How Can We Have Less Crime With Less Punishment?

Internet hacker and activist Aaron Swartz committed suicide on January 11th, 2013. He was 26 years old. Swartz will be remembered not only for his enormous intellect but also for being a great person.

I was going through his website and came across his review of Mark Kleiman’s book on crime control strategies When Brute Force Fails.

Crime, aside from drug crimes (where his work persuasively argues that “the abuse of illicit drugs is a human tragedy but not a major threat to the social order”), is serious. (Presumably this only applies to classic violent crimes; it’s obvious this logic doesn’t work for violations of copyright law and civil disobedience.) Even where there’s a small amount of actual crime, it’s possible that’s just because people are wasting so much time preventing it. There’s a serious social cost to having to remember to lock our doors and carry our keys around all the time, let alone the money we waste on burglar alarms and car-tracking services and all the rest.

While I find the methodology he uses to show it wildly problematic1, I agree with his point that crime really sucks. Even if a burglar only causes $400 worth of damage, I’d pay far more than $400 to prevent a burglary — the loss of privacy, the sense of violation, the disruption of my normal order, the distraction of having to deal with police and repairmen and insurance agents, etc. all add up to make burglary a nightmare well above the direct economic damage it causes.

Such things are a frustration for white suburbanites, but for poor people stuck in the ghetto, they’re a nightmare. Crime is yet another disadvantage and a particularly noxious one at that. Even aside from all the other indignities suffered by the poor, just imagining life in a crime-ridden neighborhood is enough to make your skin crawl.

How can we have less crime with less punishment?

The first thing to notice is that low-crime is an equilibrium state: if nobody is committing any crimes, all anti-crime resources can be focused on anyone who decides to break the law, making it irrational for them to even try. But high-crime is also an equilibrium (assuming reasonable levels of punishment): if everyone is breaking the law, the police can’t possibly stop all of them, so it’s not so risky to keep on breaking the law.

To reduce both crime and punishment, you just need to tip the society from one equilibrium to the other. And, Kleiman argues, we can do that with a technique he calls “dynamic concentration.” Imagine there are three robbers (Alice, Bob, and Carol) and one policeman (Eve). Eve can only stop one robber at a crime, so if more than one person is committing a burglary at the same time, she decides to be fair and switch around who she arrests — sometimes she nabs Alice, sometimes Bob, sometimes Carol.

The problem is that the robbers know this and they know it means they only have a 1/3 chance of getting caught.
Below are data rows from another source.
Relaxed structures: YScAu2Ge2

In YScAu2Ge2, one Au atom in 8 (7-fold site) was replaced by Ni or Ag. All runs used one cell of 24 atoms, in which the atoms and the lattice relaxed.

Ni substituting for Au (7-fold site) in YScAu2Ge2 (P3m1), 1 in 8, relaxed in r2SCAN:
24
Lattice="-4.332 0.001 -7.1649 4.332 0.001 -7.1649 4.332 -7.5057 0.0011" pbc="T T T"
Sc 4.332 -7.427 -10.789
Sc 2.233 -3.785 -10.807
Ge 0 -5.003 -9.368
Ge 4.332 -4.992 -9.423
Ge -2.173 -1.253 -9.356
Ge 2.173 -1.253 -9.356
Au 0 -2.485 -8.893
Au 2.187 -6.258 -8.777
Au 6.477 -6.258 -8.777
Au 4.332 -2.508 -8.72
Y 0 -7.477 -7.156
Y -2.115 -3.753 -7.177
Y 2.115 -3.753 -7.177
Y 0 -0.025 -7.09
Ge 4.332 -2.511 -5.652
Ge 2.04 -6.175 -5.538
Ge 6.624 -6.175 -5.538
Ge 0 -2.65 -5.507
Au 4.332 -5.03 -4.972
Au -2.153 -1.237 -4.967
Au 2.153 -1.237 -4.967
Ni 0 -5.005 -4.816
Sc 2.099 -3.786 -3.642
Sc 0 -0.007 -3.575

Ni substituting for Au (7-fold site) in YScAu2Ge2 (P3m1), 1 in 8, relaxed in PBEsol:
24
Lattice="-4.3155 0.0007 -7.0254 4.3155 0.0007 -7.0254 4.3155 -7.4809 0.0007" pbc="T T T"
Sc 4.316 -7.407 -10.577
Sc 2.218 -3.772 -10.593
Ge 0 -4.986 -9.175
Ge 4.316 -4.978 -9.234
Ge -2.164 -1.248 -9.165
Ge 2.164 -1.248 -9.165
Au 0 -2.479 -8.704
Au 2.177 -6.237 -8.598
Au 6.454 -6.237 -8.598
Au 4.316 -2.502 -8.565
Y 0 -7.46 -7.019
Y -2.114 -3.74 -7.037
Y 2.114 -3.74 -7.037
Y 0 -0.024 -6.957
Ge 4.316 -2.502 -5.535
Ge 2.034 -6.158 -5.435
Ge 6.597 -6.158 -5.435
Ge 0 -2.638 -5.407
Au 4.316 -5.012 -4.887
Au -2.144 -1.234 -4.878
Au 2.144 -1.234 -4.878
Ni 0 -4.988 -4.739
Sc 2.097 -3.772 -3.567
Sc 0 -0.002 -3.505

Ag substituting for Au (7-fold site) in YScAu2Ge2 (P3m1), 1 in 8, relaxed in r2SCAN:
24
Lattice="-4.3778 0.0006 -7.154 4.3778 0.0006 -7.154 4.3778 -7.5807 0.0007" pbc="T T T"
Sc 2.167 -3.792 -10.724
Sc 0 -0.007 -10.727
Ge 4.378 -5.066 -9.348
Ge 0 -5.05 -9.317
Ge -2.174 -1.259 -9.323
Ge 2.174 -1.259 -9.323
Au 4.378 -2.525 -8.885
Au 2.18 -6.313 -8.749
Au 6.576 -6.313 -8.749
Au 0 -2.536 -8.689
Y 4.378 -0.047 -7.156
Y 4.378 -7.565 -7.14
Y 2.242 -3.774 -7.147
Y 6.514 -3.774 -7.147
Ge 2.178 -6.315 -5.624
Ge 6.577 -6.315 -5.624
Ge 0 -2.532 -5.64
Ge 4.378 -2.522 -5.573
Ag 0 -5.049 -4.968
Au 4.378 -5.059 -4.93
Au -2.182 -1.262 -4.92
Au 2.182 -1.262 -4.92
Sc 4.378 -7.566 -3.589
Sc 2.211 -3.793 -3.57

Ag substituting for Au (7-fold site) in YScAu2Ge2 (P3m1), 1 in 8, relaxed in PBEsol:
24
Lattice="-4.3622 0.0002 -7.0047 4.3622 0.0002 -7.0047 4.3622 -7.555 0.0002" pbc="T T T"
Sc 2.168 -3.781 -10.504
Sc 0 -0.003 -10.506
Ge 0 -5.034 -9.111
Ge 4.362 -5.048 -9.142
Ge -2.169 -1.255 -9.116
Ge 2.169 -1.255 -9.116
Au 4.362 -2.519 -8.665
Au 2.175 -6.292 -8.561
Au 6.549 -6.292 -8.561
Au 0 -2.525 -8.527
Y 4.362 -7.547 -6.996
Y 2.22 -3.763 -7.003
Y 6.504 -3.763 -7.003
Y 4.362 -0.038 -7.01
Ge 2.172 -6.293 -5.504
Ge 6.552 -6.293 -5.504
Ge 0 -2.525 -5.509
Ge 4.362 -2.515 -5.466
Ag 0 -5.035 -4.879
Au 4.362 -5.041 -4.839
Au -2.177 -1.258 -4.833
Au 2.177 -1.258 -4.833
Sc 4.362 -7.545 -3.515
Sc 2.194 -3.781 -3.499
Relaxed crystal structures

Hf5CuSb3 (P63/mcm), relaxed in r2SCAN:
{"group": "P6_3/mcm", "cell": {"a": 8.529, "c": 5.729}, "sites": [["Hf", "4d", "1/3", "2/3", 0], ["Hf", "6g", 0.2626, 0, 0.25], ["Cu", "2b", 0, 0, 0], ["Sb", "6g", 0.6135, 0, 0.25]]}

Hf5NiSb3 (P63/mcm), relaxed in r2SCAN:
{"group": "P6_3/mcm", "cell": {"a": 8.536, "c": 5.692}, "sites": [["Hf", "4d", "1/3", "2/3", 0], ["Hf", "6g", 0.2552, 0, 0.25], ["Ni", "2b", 0, 0, 0], ["Sb", "6g", 0.6107, 0, 0.25]]}

Hf5BeGe3 (P63/mcm), relaxed in r2SCAN:
{"group": "P6_3/mcm", "cell": {"a": 8.082, "c": 5.582}, "sites": [["Hf", "4d", "1/3", "2/3", 0], ["Hf", "6g", 0.2584, 0, 0.25], ["Be", "2b", 0, 0, 0], ["Ge", "6g", 0.6122, 0, 0.25]]}

Hf5Ga4 (P63/mcm), relaxed in r2SCAN:
{"group": "P6_3/mcm", "cell": {"a": 8.251, "c": 5.704}, "sites": [["Hf", "4d", "1/3", "2/3", 0], ["Hf", "6g", 0.275, 0, 0.25], ["Ga", "2b", 0, 0, 0], ["Ga", "6g", 0.6179, 0, 0.25]]}

Hf3Nb2Ga4 (P63/mcm), relaxed in r2SCAN:
{"group": "P6_3/mcm", "cell": {"a": 8.171, "c": 5.496}, "sites": [["Nb", "4d", "1/3", "2/3", 0], ["Hf", "6g", 0.2837, 0, 0.25], ["Ga", "2b", 0, 0, 0], ["Ga", "6g", 0.6181, 0, 0.25]]}

Hf3Ta2Ga4 (P63/mcm), relaxed in r2SCAN:
{"group": "P6_3/mcm", "cell": {"a": 8.141, "c": 5.506}, "sites": [["Ta", "4d", "1/3", "2/3", 0], ["Hf", "6g", 0.2834, 0, 0.25], ["Ga", "2b", 0, 0, 0], ["Ga", "6g", 0.617, 0, 0.25]]}

Hf3Mo2Ga4 (P63/mcm), relaxed in r2SCAN:
{"group": "P6_3/mcm", "cell": {"a": 8.031, "c": 5.435}, "sites": [["Mo", "4d", "1/3", "2/3", 0], ["Hf", "6g", 0.2846, 0, 0.25], ["Ga", "2b", 0, 0, 0], ["Ga", "6g", 0.6158, 0, 0.25]]}

Hf3Nb2Ga3B (P63/mcm), relaxed in r2SCAN:
{"group": "P6_3/mcm", "cell": {"a": 8.012, "c": 5.4}, "sites": [["Nb", "4d", "1/3", "2/3", 0], ["Hf", "6g", 0.2454, 0, 0.25], ["B", "2b", 0, 0, 0], ["Ga", "6g", 0.601, 0, 0.25]]}

Hf3Nb2Ga3Si (P63/mcm), relaxed in r2SCAN:
{"group": "P6_3/mcm", "cell": {"a": 8.166, "c": 5.462}, "sites": [["Nb", "4d", "1/3", "2/3", 0], ["Hf", "6g", 0.2734, 0, 0.25], ["Si", "2b", 0, 0, 0], ["Ga", "6g", 0.6091, 0, 0.25]]}

Hf3Nb2GaSn3 (P63/mcm), relaxed in r2SCAN:
{"group": "P6_3/mcm", "cell": {"a": 8.489, "c": 5.692}, "sites": [["Nb", "4d", "1/3", "2/3", 0], ["Hf", "6g", 0.2683, 0, 0.25], ["Ga", "2b", 0, 0, 0], ["Sn", "6g", 0.6091, 0, 0.25]]}

Hf5Sn4 (P63/mcm), relaxed in r2SCAN:
{"group": "P6_3/mcm", "cell": {"a": 8.732, "c": 5.883}, "sites": [["Hf", "4d", "1/3", "2/3", 0], ["Hf", "6g", 0.2816, 0, 0.25], ["Sn", "2b", 0, 0, 0], ["Sn", "6g", 0.6127, 0, 0.25]]}

Hf5CuSn3 (P63/mcm), relaxed in PBEsol:
{"group": "P6_3/mcm", "cell": {"a": 8.487, "c": 5.746}, "sites": [["Hf", "4d", "1/3", "2/3", 0], ["Hf", "6g", 0.2628, 0, 0.25], ["Cu", "2b", 0, 0, 0], ["Sn", "6g", 0.6131, 0, 0.25]]}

A guaranteed arrest is bad news, but a 1/3 chance of getting arrested isn’t worth quitting over. So the robbers keep on robbing and the cop keeps failing to keep up with them.

But now imagine Eve adopts a new policy: dynamic concentration. Instead of randomly deciding who to go after, she goes after people in alphabetical order. So if Alice is committing a crime, Eve always goes after her first if she’s committing a crime — otherwise Bob, and then Carol. Now Alice knows that if she robs someone, she’s guaranteed to get caught (instead of just having a one-third chance), so she decides to sit this one out. You might think this would just lead Bob to step into the breach, but now that Alice is out, Eve can turn her focus to Bob instead. So Bob also decides to call it quits. That just leaves Carol, who Eve now gets to watch like a hawk, and so Carol also gives up the game. And there you have it: dynamic concentration stops all the crime without adding any more police.

Obviously things aren’t so clean in the real world, but I think this is the first game-theoretic argument I’ve read that seems to have some real force. Kleiman backs it up with some messier simulations and some real-life examples. Unfortunately, most are stories about cracking down on drugs or other unserious crimes like squeegee men, but the general point seems to work.